Today is "Palestinian Independence Day"

In one of those useless gestures that PalArab leaders have been so fond of, eighteen years ago Yasir Arafat declared November 15th as "Independence Day" - from exile in Algiers.

They even wrote a meaningless Declaration of Independence. It includes this gem:
Despite the historical injustice inflicted on the Palestinian Arab people resulting in their dispersion and depriving them of their right to self-determination, following upon U.N. General Assembly Resolution 181 (1947), which partitioned Palestine into two states, one Arab, one Jewish, yet it is this Resolution that still provides those conditions of international legitimacy that ensure the right of the Palestinian Arab people to sovereignty.
Unmentioned is the fact that the Palestinian Arabs at the time, along with all Arab nations, rejected Resolution 181 because they didn't want to recognize a certain other people's claims to nationhood that elsewhere in the Declaration they say is the "destiny of all other peoples."

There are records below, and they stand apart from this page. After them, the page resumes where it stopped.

crystal & symmetry & system & theory & result & experiment \\
\hline
monoclinic BiSb$_3$S$_3$Te$_3$ & #8 & point defect Sn$_\text{Sb}$ (site 3 of 3), substituted fraction x = 1/9 & PBE+D3(BJ) & lattice constant a 7.064 Å; unit-cell edge length b 4.128 Å; lattice constant c 19.18 Å; average of the 3 shortest interatomic distances from the doping site 2.795 Å; lattice volume change on a per-atom basis -0.523 % & - \\
hexagonal TaWS$_4$ & #187 & - & rev-vdW-DF2 & lattice constant a 3.244 Å; lattice constant c 12.28 Å & - \\
orthorhombic Mn$_2$CoCuAl$_4$ & #47 & - & DFT-PBEsol & lattice constant a 2.794 Å; unit-cell edge length b 5.573 Å; lattice constant c 6.325 Å; density ρ 5.737 g/cm³; average nearest-neighbor distance 2.502 Å; average distance between Cu and its 12 nearest neighbours 2.611 Å & - \\
rhombohedral Zr$_4$C$_3$N & #166 & point defect P$_\text{C}$ (site 2 of 2), substituted fraction x = 1/12 & DFT-PBEsol & lattice constant a 3.312 Å; lattice constant c 32.38 Å; average of the 6 shortest interatomic distances from the doping site 2.450 Å; lattice volume change on a per-atom basis 2.413 % & - \\
PdPtTe2 & Pmmm & Ag substituting for Pd, 12.5% Ag & DFT-PBEsol & lattice constant a 3.958 Å; unit-cell edge length b 4.002 Å; lattice constant c 6.721 Å; average of the 4 shortest interatomic distances from the doping site 2.713 Å; lattice volume change on a per-atom basis 1.142 % & - \\
alpha-germanium monotelluride & #160 & - & DFT-PBE & lattice constant a 4.219 Å; lattice constant c 10.91 Å & a = 4.156, c = 10.663 Å (rhombohedral, hexagonal axes) \\
tetragonal ordered Ta$_{0.5}$Nb$_{0.5}$PO$_5$ & #99 & - & DFT-PBE & lattice constant a 6.501 Å; lattice constant c 4.123 Å & - \\
Zr2N2ClBr & R3m & - & PBE+D3(BJ) & lattice constant a 3.619 Å; lattice constant c 28.36 Å; density ρ 5.047 g/cm³; average nearest-neighbor distance 2.362 Å; average layer-to-layer distance 9.454 Å & - \\
rock salt lead(II) telluride & #225 & point defect Br$_\text{Te}$, substituted fraction x = 1/16 & DFT-PBEsol & lattice constant a 6.445 Å; average of the 6 shortest interatomic distances from the doping site 3.289 Å; lattice volume change on a per-atom basis -0.014 % & - \\
Pt4Pd & C2/m & - & DFT-PBE & lattice constant a 4.841 Å; unit-cell edge length b 2.798 Å; lattice constant c 11.58 Å; density ρ 18.96 g/cm³; average nearest-neighbor distance 2.792 Å; average distance between Pd and its 12 nearest neighbours 2.793 Å & - \\
monoclinic TiNbAl$_6$ & #12 & - & DFT (LDA) & lattice constant a 9.332 Å; unit-cell edge length b 3.787 Å; lattice constant c 7.579 Å & - \\
triclinic TlInAl$_2$Br$_8$ & #2 & - & rev-vdW-DF2 & lattice constant a 6.417 Å; unit-cell edge length b 7.588 Å; lattice constant c 8.208 Å; density ρ 4.724 g/cm³; average nearest-neighbor distance 2.635 Å; average layer-to-layer distance 5.714 Å & - \\
LaFe4Sb12 & Im-3 & Co substituting for Fe, 25% Co & DFT-PBEsol & lattice constant a 9.043 Å; average of the 6 shortest interatomic distances from the doping site 2.525 Å; lattice volume change on a per-atom basis -0.344 % & - \\
hexagonal TaMoS$_2$Se$_2$ & #187 & point defect Sb$_\text{S}$, ε$_{biaxial}$ = -3%, strain plane (0001) in the ordered-cell basis, doping level 1/8 & PBE+D3(BJ) & lattice constant a 3.186 Å; lattice constant c 12.54 Å; average of the 3 shortest interatomic distances from the doping site 2.747 Å; lattice volume change on a per-atom basis 0.462 % & - \\
PtPb & - & (10$\bar{1}$0)-oriented film, thickness t ≈ 11 Å & DFT-PBE & lattice constant a 4.387 Å; unit-cell edge length b 5.548 Å; average nearest-neighbor distance 2.800 Å; separation of the outermost nuclei along the surface normal 9.835 Å & - \\
orthorhombic ordered Mg$_{0.2}$Zn$_{0.8}$S & #44 & - & DFT-r2SCAN & lattice constant a 3.845 Å; unit-cell edge length b 19.27 Å; lattice constant c 5.443 Å; density ρ 3.674 g/cm³; average nearest-neighbor distance 2.345 Å; minimum distance between any two atoms 2.334 Å & - \\
Al8As7Sb & C2 & - & DFT-r2SCAN & lattice constant a 12.83 Å; unit-cell edge length b 5.739 Å; lattice constant c 11.48 Å; β angle of the conventional unit cell 116.6 ° & - \\
monoclinic CoNiGeSi & #11 & - & DFT-PBEsol & lattice constant a 5.242 Å; unit-cell edge length b 3.205 Å; lattice constant c 5.835 Å; density ρ 7.398 g/cm³; average nearest-neighbor distance 2.280 Å; β angle of the conventional unit cell 90.22 ° & - \\
triclinic ordered Mg$_{0.5}$Cd$_{0.25}$Zn$_{0.25}$Te & #1 & - & DFT-PBE & lattice constant a 8.745 Å; unit-cell edge length b 8.754 Å; lattice constant c 9.129 Å & - \\
nickel & - & point defect Co$_\text{Ni}$, substituted fraction x = 1/27 & DFT-PBEsol & lattice constant a 3.462 Å; average of the 12 shortest interatomic distances from the doping site 2.440 Å; lattice volume change on a per-atom basis 0.013 % & - \\
orthorhombic Fe$_6$Co$_5$Ni & #47 & point defect Zn$_\text{Co}$ (site 3 of 3), doped with 10% zinc & DFT-PBE & lattice constant a 2.870 Å; unit-cell edge length b 5.683 Å; lattice constant c 8.548 Å; average of the 8 shortest interatomic distances from the doping site 2.513 Å; lattice volume change on a per-atom basis 0.823 % & - \\
alpha-cristobalite SiO2 & P41212 & F substituting for O, 6.25% F & DFT (LDA) & lattice constant a 4.940 Å; lattice constant c 7.231 Å; average of the 2 shortest interatomic distances from the doping site 2.095 Å; lattice volume change on a per-atom basis 6.592 % & - \\
alpha-copper(I) tetrachloroaluminate & - & - & DFT-PBEsol & lattice constant a 5.400 Å; lattice constant c 9.877 Å & a = 5.441, c = 10.113 Å (single crystal, single-crystal X-ray diffraction) \\
Ti2Ta2Si3Ge & Pm & - & DFT-r2SCAN & lattice constant a 4.663 Å; unit-cell edge length b 3.519 Å; lattice constant c 7.622 Å & - \\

It goes on to this farcical statement:
By stages, the occupation of Palestine and parts of other Arab territories by Israeli forces, the willed dispossession and expulsion from their ancestral homes of the majority of Palestine's civilian inhabitants, was achieved by organized terror; those Palestinians who remained, as a vestige subjugated in its homeland, were persecuted and forced to endure the destruction of their national life.

This is particularly funny as one would be hard-pressed to find any of those "persecuted" people willingly move out of their "subjugated" status to live in an Arab country or in the territories.

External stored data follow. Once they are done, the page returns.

Computed values

hcp Zn in P63/mmc; PBE+D4; density of states within about 0.4 eV of the Fermi level: 0.210 states/eV per atom
silver indium sulfide (AgInS<sub>2</sub>) in P3m1, Ti<sub>In</sub>, 1/9 substitution; PBE; density of states within about 0.4 eV of the Fermi level: 0.245 states/eV per atom; spin polarisation near the Fermi level: 11.98 %; net spin moment of the cell: 0.456 μB; largest spin moment on one atom: 0.298 μB
NaAgSn in P6<sub>3</sub>/mmc, Al<sub>Sn</sub>, 1/12 substitution; PBE+D3(BJ); density of states within about 0.4 eV of the Fermi level: 0.365 states/eV per atom
Ru<sub>2</sub>CoSn in Fm-3m, Ag<sub>Ru</sub>, 1/16 substitution; PBE; density of states within about 0.4 eV of the Fermi level: 1.276 states/eV per atom; spin polarisation near the Fermi level: -34.82 %; largest spin moment on one atom: 1.971 μB
ZrNbSn<sub>4</sub>S<sub>6</sub>Se<sub>6</sub> in P3m1; PBE+D3(BJ); density of states within about 0.4 eV of the Fermi level: 0.160 states/eV per atom
RbCd<sub>4</sub>As<sub>3</sub> in R-3m; r2SCAN; density of states within about 0.4 eV of the Fermi level: 0.041 states/eV per atom
W in Im-3m, Nb substituting for W, 12.5% Nb; LAK; density of states within about 0.4 eV of the Fermi level: 0.348 states/eV per atom
TiMoGe<sub>2</sub>Si<sub>2</sub> in C2; LDA; density of states within about 0.4 eV of the Fermi level: 0.401 states/eV per atom
copper gallium oxide (CuGaO<sub>2</sub>), F<sub>O</sub> (site 3 of 4) in a sheet, doped with 25% fluorine; PBE+D3(BJ); density of states within about 0.4 eV of the Fermi level: 0.272 states/eV per atom
SnSi<sub>3</sub>C<sub>2</sub>Ge<sub>2</sub> in Pmm2, ε<sub>biaxial</sub> = +3%, strain plane (001) in the ordered-cell basis; LDA; density of states within about 0.4 eV of the Fermi level: 0.234 states/eV per atom
NbMoS<sub>4</sub> in Cm, Bi<sub>S</sub> (site 1 of 4), 1/24 substitution; r²SCAN+rVV10; density of states within about 0.4 eV of the Fermi level: 0.376 states/eV per atom
Au3Cu in Pm-3m, neutral Au vacancy, 32-atom cell; PBE+D4; density of states within about 0.4 eV of the Fermi level: 0.288 states/eV per atom
SiSn in P3m1, Ge<sub>Si</sub> (next to 4 Si), 1/12 substitution; LDA; density of states within about 0.4 eV of the Fermi level: 0.160 states/eV per atom
Ta<sub>2</sub>WMoN<sub>4</sub> in P-6m2, Va<sub>W</sub><sup>0</sup>, 32 atoms per supercell; PBE; density of states within about 0.4 eV of the Fermi level: 0.369 states/eV per atom
HfWC in P3m1, N substituting for C, 1 in 9; r2SCAN; density of states within about 0.4 eV of the Fermi level: 0.319 states/eV per atom
NbWS<sub>4</sub>, sheet; PBEsol; density of states within about 0.4 eV of the Fermi level: 0.426 states/eV per atom
Ge<sub>3</sub>Sn in P-4m2; r2SCAN; density of states within about 0.4 eV of the Fermi level: 0.038 states/eV per atom
zirconium carbide (ZrC) in P6<sub>3</sub>/mmc, N<sub>C</sub>, 1/16 substitution; PBEsol; density of states within about 0.4 eV of the Fermi level: 0.142 states/eV per atom
Fe2PtNi9 in P4/mmm, Cu substituting for Ni (site 1 of 4), 11.1% Cu; LDA; density of states within about 0.4 eV of the Fermi level: 1.068 states/eV per atom; spin polarisation near the Fermi level: -49.22 %; net spin moment of the cell: 10.29 μB; largest spin moment on one atom: 2.749 μB
TaW<sub>7</sub>N<sub>8</sub> in Pm, Va<sub>W</sub><sup>0</sup> (site 1 of 7), 32 atoms per supercell; AM05; density of states within about 0.4 eV of the Fermi level: 0.374 states/eV per atom
Pt<sub>2</sub>CuAl in P4/mmm, Pb<sub>Al</sub>, 1/8 substitution; LDA; density of states within about 0.4 eV of the Fermi level: 0.211 states/eV per atom
Ga<sub>4</sub>AsBi<sub>3</sub> in Amm2, Se<sub>As</sub>, 1/4 substitution; PBE; density of states within about 0.4 eV of the Fermi level: 0.170 states/eV per atom
Pt<sub>2</sub>Ge in P31m, Sb<sub>Ge</sub> (site 2 of 2), 1/9 substitution; LAK; density of states within about 0.4 eV of the Fermi level: 0.176 states/eV per atom
Sr<sub>5</sub>Al<sub>9</sub> in R-3m; PBEsol; density of states within about 0.4 eV of the Fermi level: 0.461 states/eV per atom
NiAs-type NiBi in P63/mmc; PBEsol; density of states within about 0.4 eV of the Fermi level: 0.615 states/eV per atom
NbVW<sub>2</sub>S<sub>7</sub>Se in Pm; optB88-vdW (remark: doubtful); density of states within about 0.4 eV of the Fermi level: 0.473 states/eV per atom
hafnium ditelluride (HfTe<sub>2</sub>) in P-3m1; r²SCAN+rVV10; density of states within about 0.4 eV of the Fermi level: 0.222 states/eV per atom
Pt2Se3Te in P-3m1, neutral Se interstitial, 36-atom cell; r²SCAN+rVV10; density of states within about 0.4 eV of the Fermi level: 0.279 states/eV per atom
niobium diselenide (NbSe<sub>2</sub>), Bi<sub>Nb</sub> in a sheet, doped with 25% bismuth; PBE (remark: doubtful); density of states within about 0.4 eV of the Fermi level: 0.530 states/eV per atom
AuCdSn<sub>2</sub> in P-3m1, In<sub>Cd</sub>, 1/9 substitution; PBE+D3(BJ); density of states within about 0.4 eV of the Fermi level: 0.355 states/eV per atom
MoPAs in Cm, Mo<sub>i</sub><sup>0</sup>, 36 atoms per supercell; r2SCAN; density of states within about 0.4 eV of the Fermi level: 0.347 states/eV per atom
Ru<sub>2</sub>ClBr<sub>5</sub> in Amm2, S<sub>Br</sub> (site 3 of 3), doped with 20% sulfur; rev-vdW-DF2; density of states within about 0.4 eV of the Fermi level: 0.677 states/eV per atom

Even better, later on the document describes their mythical state as one where "The rights of minorities will duly be respected by the majority, as minorities must abide by decisions of the majority." This sounds like subjugation to me!

It goes without saying that the "Declaration" in no way limits its sights to only the post-1967 "occupied territories;" it remains purposefully ambiguous as to its real objectives.

Either way, as a fifth-grade PalArab girl interviewed said yesterday, "tomorrow is a strike day." To her, this is just another day off of school. She understands the futility of this mythical independence better than her elders, although most of them interviewed by "Palestine News Network" were quite cynical.

Beyond the complete unimportance of this day, which the PalArabic media is trumpeting as a major holiday, is the simple fact that if they want to truly declare independence in Gaza, they could. All the high-sounding words in the "Declaration" could become reality - if they wanted it to. They could issue stamps and flags and get immediate recognition from 75% of the UN member states.

For over a year, not a single Israeli soldier stepped foot in Gaza. For over a year, the PalArabs had every opportunity to prove that they were not a nation of terrorists and criminals, but that they were a peace-loving and progressive people. For over a year, they could have built industry and an economy. They had industrial zones they shared with Israel; they had greenhouses that brought in millions of dollars in revenue bought by American Jewish money, they even had a border crossing with Egypt that was not being monitored by Israel directly where they could import and export goods and services. They had an election where they could have voted in a government that cared about their day-to-day lives.

Each and every opportunity was not only wasted, but turned into a means to terrorize and wage war against Israel. Gaza is now a lawless wasteland, far worse than when it was under the dreaded "occupation." The only manufacturing industry of note in Gaza is the Qassam industry.

It was an experiment in statehood that not only failed, but it backfired on them. It proved that this "nation" is anything but a real nation.

Reading the Declaration today is the definition of irony as we see what sort of an independent nation they would actually build, given the chance.

And the eighteen years of pretend independence will stretch out for decade after decade, as the PalArabs trade one "occupation" for the far worse situation of being governed by their own immature and destructive leaders.